Director: Sylvia Robyn Gionti

Running time: 2mins

Returning director Sylvia Robyn Gionti specialises in pain. In her three micro-films, she has covered the nagging pangs of addiction, the dull ache of bereavement, and most recently, the sting of rejection. Each film has moved at lightning speed to explore its themes, and each has utilised inanimate objects to foster empathy from viewers – but to very different ends.

The futility of quitting smoking carried with it notes of anarchic absurdity, as a cigarette complained to the camera about how it just couldn’t break free from nicotine. Meanwhile, the restless wooden figure in For your memory was lost in a sea of grief, as it mourned a departed partner. We can relate to the comedic frustrations of the first, or to the tiny articulated figurine feeling lost and alone in its now cavernous apartment after personal tragedy – and the ridiculous entity of the talking cigarette, or the forlorn figure of the wooden doll serve to emphasise those feelings.

Household pain is arguably the most emotionally raw of the three films, though, because the feelings it centres on are more ambiguous, and the way its figures drift in and out of it also underlines that. As Gionti narrates her own poem, about the emotional limbo she finds herself in after a breakup, stuffed animals – and particularly, a ragged looking rabbit – appear in different areas of a deserted apartment.

As Gionti’s poem takes the form of a barrage of questions, it becomes clear this is a very different kind of pain. In the previous cases, there was a form of certainty. We know that smoking is bad for us, and that we should give it up for the sake of our health – whether or not we can do it. We know that death is a final severance, and after someone is departed, we will need to find a way to live without them – though, again, that is easier said than done. But in the fallout of a breakup, we very rarely know anything.
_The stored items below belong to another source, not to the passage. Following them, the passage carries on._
Estimates, from a fitted model

Columns: ML-estimated room-temperature thermal conductivity [W/(m K)]; ML-estimated compression modulus [GPa]
BaY2Se4, 1.53 55
Sr2Sn0.9Si0.1Se5, 0.63 36
Rh2.25Ru0.75Te4, 8.3 90
K3Se4V, 0.87 18
P3Ru, 22.5 170
Cs8CeS6, 0.58 19
CsSmCoSe3, 0.84 25
Sr2V6Cu8O25, 1.69 80
Zn0.95V0.05O2, 4.43 130
TaNb2, 40.5 180
Al3Pd3P4, 10.3 120
Sb3Ga5O12, 3.48 75
Sn0.6Mg0.4WO4, 2.23 90
Na4SrSeO6, 1.62 53
Ca4.25Cu0.75P3O12F, 2.48 100
Ca3GaSb3, 1.48 41
As9Mn4Sr9, 1.89 44
PrTlTe2, 0.93 30
Cu0.1Ge0.9, 21.1 70
B2TeO5, 3.81 50
Rb0.08K0.92Br, 2.29 15
Pnnm AlSi2, 46.9 90
Tb6RuBi2, 1.75 62
I-42d BeSnSb2, 8.3 55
1. K1 Li5 Nb6 O12 (P6₃/mmc, no. 194), (101̄1) surface: ML-DFT (r2SCAN) specific surface energy 1.7 J/m^2
2. Co6 Fe1 (I4₁/a, no. 88): ML-DFT (r2SCAN) (remark: without LO-TO splitting) ω_max(Γ) 285 cm⁻¹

Compound	Space group	Method	Hole mass [m_e]
La8Ti7SnO28	Cmc2_1	ML-r2SCAN+U+rVV10	5
AgCuCdSiSe4	Pc	ML-r2SCAN meta-GGA	1.2
Sc5Al15Sb16P4	Cm	ML-r2SCAN+rVV10	0.6
Ca2AlIn3O8	Pnna	ML-r2SCAN meta-GGA	4
Ba2MoO5	Pnma	ML-r2SCAN meta-GGA	5
TlSnI3	Cmcm	ML-r2SCAN+rVV10	0.5
RbNaSr2I6	R3m	ML-r2SCAN meta-GGA	3.1
Mg3Se2S	Cmc2_1	ML-r2SCAN+rVV10	1.7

According to ML-r2SCAN, CoPt6Zn5 [Immm, No. 71] has a plasma frequency of 5.0 eV. According to ML-r2SCAN, Co2FeGa [P4/mmm, No. 123] has a plasma frequency of 4.8 eV.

We do not know how things would have gone if we acted differently in certain moments. We do not know if the end of the relationship was the right thing for us – sometimes it may be expected and even needed, but other times, when we are at our happiest, a breakup can come out of nowhere, and certainly not feel like it is ‘for the best’. And, because the other person is still alive, there is also – initially at least – the belief that they may change their mind, and that maybe this isn’t really the end.

Amid the minimalist cinematography and editing of Gionti’s super-short, the figure of the rabbit reminds us of this purgatory. Fluffy and visibly well-loved, the toy is a signifier of every warm and happy memory you could hope to have – and also a sign of having refuge and comfort in tougher times. But in the time after being abandoned, it has come to be an emblem of post-breakup uncertainty.

Initially in a prime position, the rabbit later crops up again in a pile of dust, under a vacant bed – while Gionti informs us that she no longer fears the dark. Now, it is “a comforting blanket” which removes all this signs of lingering and impossible hopes from her vision.

On a technical level, there is not much going on here. It does not appear that there has been a lot of effort put into the camera-work, of trying to figure out which angle might have emphasised the empty and lonesome house, to underline Gionti’s poem – or to light it in a way in which shadows might creep forth from the once-loving, now-ominous artefacts from her previous relationship, as if to torment the narrator further. Those might have been nice touches for a film that was made for the sake of making a film.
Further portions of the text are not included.